By tuning the lasers, Lu and his colleagues could control the uncertainty in the momentum of the atom-as-slit. In doing so, they found that Bohr’s assertion was correct and they could erase the interference pattern by tweaking the fuzziness of its momentum. Strikingly, the researchers also used this tunability to access a more in-between regime where they could measure some recoil information and also see a blurry version of the interference pattern. Here, the photon was effectively exhibiting both wave and particle properties at once, says Lu.

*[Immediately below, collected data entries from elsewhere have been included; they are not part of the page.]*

"mean_difference": -0.0771, "mean_absolute_difference_as_percent_of_the_mean_size": 36.8, "mean_absolute_difference_in_changes_between_members_as_percent_of_their_mean_size": 19.7}, "rev-vdW-DF2 against r²SCAN+rVV10": {"on_each_member's_sign": {"agree": 11, "disagree": 0}, "on_each_pair's_order": {"agree": 49, "disagree": 0, "too_close_to_tell": 6}, "mean_difference": -0.03, "mean_absolute_difference_as_percent_of_the_mean_size": 9.5, "mean_absolute_difference_in_changes_between_members_as_percent_of_their_mean_size": 13.7}, "HSE06+D3(BJ) against r²SCAN+rVV10": {"on_each_member's_sign": {"agree": 10, "disagree": 0}, "on_each_pair's_order": {"agree": 39, "disagree": 1, "too_close_to_tell": 5}, "mean_difference": -0.169, "mean_absolute_difference_as_percent_of_the_mean_size": 23.2, "mean_absolute_difference_in_changes_between_members_as_percent_of_their_mean_size": 14.3}}}, {"quantity": "energy per atom over the bulk metal, in eV", "methods_and_checks": ["Slab DFT in our DFT code, on the lowest flat and heaped clusters that a search with learned potentials and DFT found. Each semilocal method relaxed those, and any hybrid's or VASP's values are single points. A positive binding is a gain. A cluster is heaped if an atom sits on top of others, or stands over 1.2 Å above one and clearly further from the slab, so an upright one counts. Any other is called flat, and can be tilted, puckered or even three-dimensional. Either may be a saddle. This method missed our own marks against measurements. In r²SCAN+rVV10, dimers' binding on metals had a median error of 47% (0.09 eV; always guessing the measured median gives 34%), too strong in 6 of 14, with the right sign in 10 of 11 changes over 0.1 eV. Lone atoms' binding, nearly all on metals, had a median error of 26% (0.53 eV; always guessing the measured median gives 15%), too strong in 21 of 26, with the right sign in 48 of 62 changes over 0.1 eV. Whether the flat cluster of six is the lower gave the observed wetting in 50 of 59 pairs, and wrongly said 'wets' in 9 and 'does not wet' in 0, while guessing that metals alone are wetted gets 50. No nitride, silica or passivated face was among these."], "members": [{"member": "Co(0001)", "note": "Its own record lists doubts.", "RPBE": 0.09, "r²SCAN+rVV10": 0.26}, {"member": "Cu(100)", "note": "Its own record lists doubts.", "r²SCAN+rVV10": 0.21, "RPBE": 0.07, "PBEsol": 0.26}, {"member": "Cu(111)", "note": "Its own record lists doubts.", "r²SCAN+rVV10": 0.51, "RPBE": 0.31, "PBEsol": 0.56}, {"member": "Mo(110)", "note": "Its own record lists doubts.", "r²SCAN+rVV10": -0.49, "RPBE": -0.72, "PBEsol": -0.51}, {"member": "Ru(0001)", "note": "Its own record lists doubts.", "r²SCAN+rVV10": 0.07, "RPBE": -0.13, "PBEsol": 0.05}, {"member": "Ru(0001), with a quarter layer of O in hcp hollows (2×2)", "note": "Its own record lists doubts.", "r²SCAN+rVV10": 0.56, "RPBE": 0.41, "PBEsol": 0.57}, {"member": "Si(111), with one CH₃ on each top Si atom", "note": "Its flat form's atoms differ in height by 0.9 Å, so that form isn't a level layer. Its own record lists doubts.", "r²SCAN+rVV10": 2.24, "PBEsol": 2.2, "rev-vdW-DF2": 2.11}, {"member": "Ta(110)", "note": "Its own record lists doubts.", "r²SCAN+rVV10": -1.07, "RPBE": -1.27, "PBEsol": -1.0}, {"member": "TiN(111), with a full layer of NH in the places of the next N", "note": "Its own record lists doubts.", "r²SCAN+rVV10": 2.02, "RPBE": 1.54, "PBEsol": 1.97}, {"member": "W(110)", "note": "Its own record lists doubts.", "r²SCAN+rVV10": -0.7, "RPBE": -0.91, "PBEsol": -0.71}, {"member": "bare AlN(10-10)", "note": "Its own record lists doubts.", "r²SCAN+rVV10": 0.98, "PBEsol": 0.98, "rev-vdW-DF2": 0.86}, {"member": "bare GaN(10-10)", "note": "Its own record lists doubts.", "r²SCAN+rVV10": 1.06, "PBEsol": 1.13, "rev-vdW-DF2": 0.96}, {"member": "bare TiN(100)", "note": "Its own record lists doubts.", "r²SCAN+rVV10": 0.96, "RPBE": 0.69, "PBEsol": 0.93}, {"member": "bare TiN(111), ending in Ti", "note": "Its own record lists doubts.", "PBEsol": -0.77, "r²SCAN+rVV10": -0.72, "RPBE": -1.0}, {"member": "bare WC(0001), ending in W", "note": "Its own record lists doubts.", "r²SCAN+rVV10": -0.53, "RPBE": -0.72, "PBEsol": -0.58}, {"member": "bare monoclinic HfO₂(-111)", "note": "Its own record lists doubts.", "r²SCAN+rVV10": 1.43, "PBEsol": 1.49, "rev-vdW-DF2": 1.38}, {"member": "bare tetragonal W₂N(001), of the β-Mo₂N type", "note": "Its own record lists doubts.", "PBEsol": -0.27}, {"member": "bare α-Al₂O₃(0001)", "note": "Its flat form's atoms differ in height by 1.4 Å, so that form isn't a level layer. Its own record lists doubts.", "r²SCAN+rVV10": 1.65, "PBEsol": 1.66, "rev-vdW-DF2": 1.5}, {"member": "bare β-Mo₂N(001)", "note": "Its own record lists doubts.", "PBEsol": 0.04, "r²SCAN+rVV10": 0.08, "RPBE": -0.11}, {"member": "bare θ-TaN(0001), ending in Ta", "note": "Its own record lists doubts.", "PBEsol": -1.02, "r²SCAN+rVV10": -1.01, "RPBE": -1.21}, {"member": "graphene", "note": "Its own record lists doubts.", "r²SCAN+rVV10": 2.13, "PBEsol": 2.1, "rev-vdW-DF2": 1.97}, {"member": "hydroxylated α-Al₂O₃(0001), with 15.3 bridging OH per nm²", "note": "Its own record lists doubts.", "r²SCAN+rVV10": 1.99, "PBEsol": 2.03, "rev-vdW-DF2": 1.87}, {"member": "monolayer MoS₂", "note": "Its own record lists doubts.", "r²SCAN+rVV10": 1.57, "PBEsol": 1.45, "rev-vdW-DF2": 1.48}, {"member": "monolayer WSe₂", "note": "Its own record lists doubts.", "r²SCAN+rVV10": 1.84, "PBEsol": 1.81, "rev-vdW-DF2": 1.71}, {"member": "monolayer h-BN", "note": "Its own record lists doubts.", "r²SCAN+rVV10": 2.1, "PBEsol": 2.08, "rev-vdW-DF2": 1.95}, {"member": "α-cristobalite SiO₂(101) with 4.9 single silanols per nm²", "note": "Its flat form's atoms differ in height by 1.7 Å, so that form isn't a level layer. Its own record lists doubts.", "r²SCAN+rVV10": 2.12, "PBEsol": 2.18, "rev-vdW-DF2": 2.02}], "agreement": {"margin": 0.04, "PBEsol against r²SCAN+rVV10": {"on_each_member's_sign": {"agree": 23, "disagree": 0, "too_close_to_tell": 1}, "on_each_pair's_order": {"agree": 264, "disagree": 0, "too_close_to_tell": 12}, "mean_difference": -0.00417, "mean_absolute_difference_as_percent_of_the_mean_size": 3.4, "mean_absolute_difference_in_changes_between_members_as_percent_of_their_mean_size": 4.1}, "RPBE against r²SCAN+rVV10": {"on_each_member's_sign": {"agree": 12, "disagree": 2}, "on_each_pair's_order": {"agree": 87, "disagree": 0, "too_close_to_tell": 4}, "mean_difference": -0.222, "mean_absolute_difference_as_percent_of_the_mean_size": 33.8, "mean_absolute_difference_in_changes_between_members_as_percent_of_their_mean_size": 8.1}, "rev-vdW-DF2 against r²SCAN+rVV10": {"on_each_member's_sign": {"agree": 11, "disagree": 0}, "on_each_pair's_order": {"agree": 51, "disagree": 0, "too_close_to_tell": 4}, "mean_difference": -0.118, "mean_absolute_difference_as_percent_of_the_mean_size": 6.8, "mean_absolute_difference_in_changes_between_members_as_percent_of_their_mean_size": 7.2}}}]}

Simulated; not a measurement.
{"formula": "BiNi2SnO6", "space_group": "R3", "property": "orbital make-up of the electronic states", "method": {"name": "r²SCAN+U (U = 2.4 eV on Ni), with Löwdin's projections of the states", "program": "our DFT code", "known_error": "In our tests on eleven compounds of Cr to Ni, VASP's U, which acts on other orbitals than our DFT code's, gave the d states 1 to 9 points more of the valence edge, in one made the lowest empty state another band's, and moved the d states' centre up by up to 0.4 eV and the anion's p down by up to 0.6 in the five where those were compared, while another choice of orbitals often changes a share by 10 to 60% of itself."}, "notes": ["Our DFT code projects the states on free atoms' orbitals, made orthogonal by Löwdin's method, and our own script averages over energy, so counts and shares are approximate.", "A shell's centre is the mean energy of the middle 80% of its filled states, over all its element's atoms, and its marks are the means around their 10% and 90% points. Its count includes its share of the bonds, so a formally empty shell has one too.", "What a shell has below the lowest energy that is counted, as in the 2s bands of N, O and F, is left out, so its count can be short.", "Energies are from the valence-band top, and states are counted down to −12 eV, or −17 for Bi 6s and Sn 5s. A shell may have gaps between its marks, so its centre is a mean and needn't be a level. Weight in a distant band can pull a mark far out, and the centre too.", "The U lowers the filled states of the shell that it acts on and raises the empty ones, so these figures depend on its size.", "The shares of the highest filled and the lowest empty state are means over any states that are degenerate with them. Those within 0.3 eV can differ, since a flatter band nearby can outweigh that state.", "The rest of the states lies in shells that aren't named, such as most elements' outer s, or in no orbital, as between the atoms. Most metals' empty p shells aren't projected on, so their neighbours' counts and shares take in part of that weight.", "These states are calculated without spin–orbit coupling, which would split Bi 6p and Sn 5p.", "The remaining notes are on the crystal's structure and ground state.", "In our tests on oxides of divalent Mn or Ni, the gap in r²SCAN with a U was mostly too narrow, by up to 1.8 eV.", "r²SCAN+U can choose the wrong magnetic order, or give one to a crystal that really has none."], "caution": "The crystal's structure or ground state is in some doubt; see the notes after the results.", "structure": {"cell": {"a": 5.344, "c": 14.21}, "sites": [["Bi", "3a", 0, 0, 0], ["Ni", "3a", 0, 0, 0.2099], ["Ni", "3a", 0, 0, 0.7147], ["Sn", "3a", 0, 0, 0.5077], ["O", "9b", 0.0272, 0.3552, 0.7819], ["O", "9b", 0.0644, 0.703, 0.2778]], "relaxed_in": "r²SCAN+U (U = 2.4 eV on Ni)", "starting_structure": "a calculated one from the Alexandria database"}, "values": {"filled_shells": {"Bi 6s": {"electrons_per_atom": 1.5, "centre_eV": -8.87, "lower_mark_eV": -10.5, "upper_mark_eV": -0.8}, "Bi 6p": {"electrons_per_atom": 1.2, "centre_eV": -4.92, "lower_mark_eV": -6.7, "upper_mark_eV": -2.5}, "Ni 3d": {"electrons_per_atom": 8.2, "centre_eV": -3.21, "lower_mark_eV": -5.8, "upper_mark_eV": -1.5}, "Sn 5s": {"electrons_per_atom": 0.7, "centre_eV": -7.13, "lower_mark_eV": -8.4, "upper_mark_eV": -3.8}, "Sn 5p": {"electrons_per_atom": 0.9, "centre_eV": -4.86, "lower_mark_eV": -6.3, "upper_mark_eV": -2.4}, "O 2p": {"electrons_per_atom": 5.1, "centre_eV": -3.53, "lower_mark_eV": -6.3, "upper_mark_eV": -1.3}}, "shares_within_0.3_eV_of_the_valence_band_top_percent": {"O 2p": 68, "Bi 6s": 20, "Ni 3d": 7, "Sn 5p": 1, "the rest": 3}, "shares_within_0.3_eV_of_the_conduction_band_bottom_percent": {"O 2p": 70, "Bi 6s": 18, "Ni 3d": 4, "Sn 5s": 1, "Sn 5p": 1, "Bi 6p": 1, "the rest": 6}, "shares_of_the_highest_filled_state_percent": {"O 2p": 67, "Bi 6s": 21, "Ni 3d": 8, "Sn 5p": 1, "the rest": 2}, "shares_of_the_lowest_empty_state_percent": {"O 2p": 68, "Bi 6s": 15, "Ni 3d": 4, "Sn 5s": 2, "Sn 5p": 1, "Bi 6p": 1, "the rest": 8}}, "ground_state": {"method": "r²SCAN+U", "program": "our DFT code", "energy_above_hull_meV_per_atom": 66, "magnetic_order": "antiferromagnetic"}, "notes_on_the_results": {"notes": ["The remaining notes are on the crystal's structure and ground state.", "The electrons with a U may settle in several states, and this is the lowest that a search found in this cell."]}, "run_times": {"this_property": ["Our DFT code, r²SCAN+U single point with density of states (20 atoms, 7×7×7 k-mesh, 12×12×12 k-mesh for the density of states, spin-polarised): 3.8 min on 16 vCPUs (AMD EPYC)."]}}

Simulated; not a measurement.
{"formula": "NiPt12Cu6", "space_group": "R-3", "property": "Bader charges", "method": {"name": "r²SCAN, with Bader's analysis of the density", "program": "our DFT code", "known_error": "In our tests on over 100 crystals, our DFT code's and VASP's mean charges of an element differed by 0.01 e in the median, and by about 0.3 e at most, in perchlorates, where our DFT code's match a calculation with all the electrons."}, "notes": ["Sites are numbered by element in the order of the structure's list, and are given only where an element's atoms differ by 0.05 e or more.", "A Bader charge is not an oxidation state: in a salt it's usually smaller, and in an alloy it also counts how the atoms share the space.", "Our own script averages the atoms' charges, and gives any maximum of the density on a bond between two like atoms of a non-metal or metalloid to those atoms.", "The values leave out spin–orbit coupling.", "The remaining notes are on the crystal's structure and ground state.", "r²SCAN can give a metal moments that are too large, or that the real one lacks, and can choose the wrong order."], "caution": "Some of these results are doubtful; see the notes after them.", "values": {"mean_charges_e": null}, "structure": {"cell": {"a": 11.781, "c": 6.64}, "sites": [["Ni", "3a", 0, 0, 0], ["Pt", "18f", 0.0172, 0.1423, 0.6663], ["Pt", "18f", 0.07, 0.5621, 0.6686], ["Cu", "18f", 0.0355, 0.2825, 0.3332]], "relaxed_in": "r²SCAN", "starting_structure": "a calculated one from the Alexandria database"}, "ground_state": {"method": "r²SCAN", "program": "our DFT code", "energy_above_hull_meV_per_atom": 34, "magnetic_order": "ferromagnetic"}, "notes_on_the_results": {"notes": ["A run for this analysis departs from the ground state's: a moment differs by 0.18 μB. So one of the two isn't converged, or they are in different states. For that reason its figures, which follow, don't count as the crystal's values.", "Bader charges, in e, as each element's mean: Ni +0.48, Pt −0.24 and Cu +0.41.", "Where an element's atoms differ, their charges by site are: Pt1 −0.21 and Pt2 −0.27.", "The atoms' regions have mean volumes, in Å³, of: Ni 9.9, Pt 16.2 and Cu 10.3."]}, "run_times": {"this_property": ["Our DFT code, r²SCAN single point with Bader charges (19 atoms, 392 k-points, spin-polarised): 4.6 min on 16 vCPUs (Intel Xeon)."]}}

“The real interest is in [this] in-between,” says Wolfgang Ketterle at the Massachusetts Institute of Technology. Earlier this year, he and his colleagues carried out a variation of Einstein’s experiment. They used ultracold atoms controlled by lasers to implement a version of Einstein’s experiment where it is the pair of slits that can move. Whereas Lu and his colleagues used a single atom to scatter light in two directions, here, two atoms scattered light in the same direction, and the effect of the photon hitting each atom could be detected from the changes in their quantum states. Ketterle says this is a conceptually different way to probe wave-particle duality and more clearly records what the photon did because this “which-way” information becomes stored in one of the two separate atoms, but it is a slight departure from Einstein’s original idea.
He and his colleagues also experimented with suddenly turning off their lasers – equivalent to removing the springs from the moveable slits – then shooting photons at the atoms. Bohr’s conclusion still held as the exchange of momentum between the atoms and the photon, plus the uncertainty principle, could still “wash out” the interference pattern’s stripes. This spring-less version of Einstein’s idea hadn’t been tested previously, says Ketterle. “In atomic physics, with cold atoms and lasers, we have real opportunities to showcase quantum mechanics with clarity which was not possible before.”
Philipp Treutlein at the University of Basel in Switzerland says that the two experiments powerfully showcase some of the fundamentals of quantum mechanics. “With our modern understanding, we know the answer to how quantum mechanics works at the microscopic scale. But it always makes a difference if you see it for real, so to speak, if somebody actually does that experiment.” The experiment by Lu and his team conceptually matches the drawings that remain in the historical record of debates between Bohr and Einstein and behaves exactly in the way quantum mechanics predicts it should behave, he says.
For Lu, there is still more to explore, for example classifying the quantum state of the slit in even more detail, as well as increasing its mass. But the experiment also holds immense educational value. “Above all, I hope it conveys the sheer beauty of quantum mechanics,” he says. “If a few more young people watch the interference pattern appear or disappear in real time and say, “Wow, nature really works like that,” then the experiment has already succeeded.”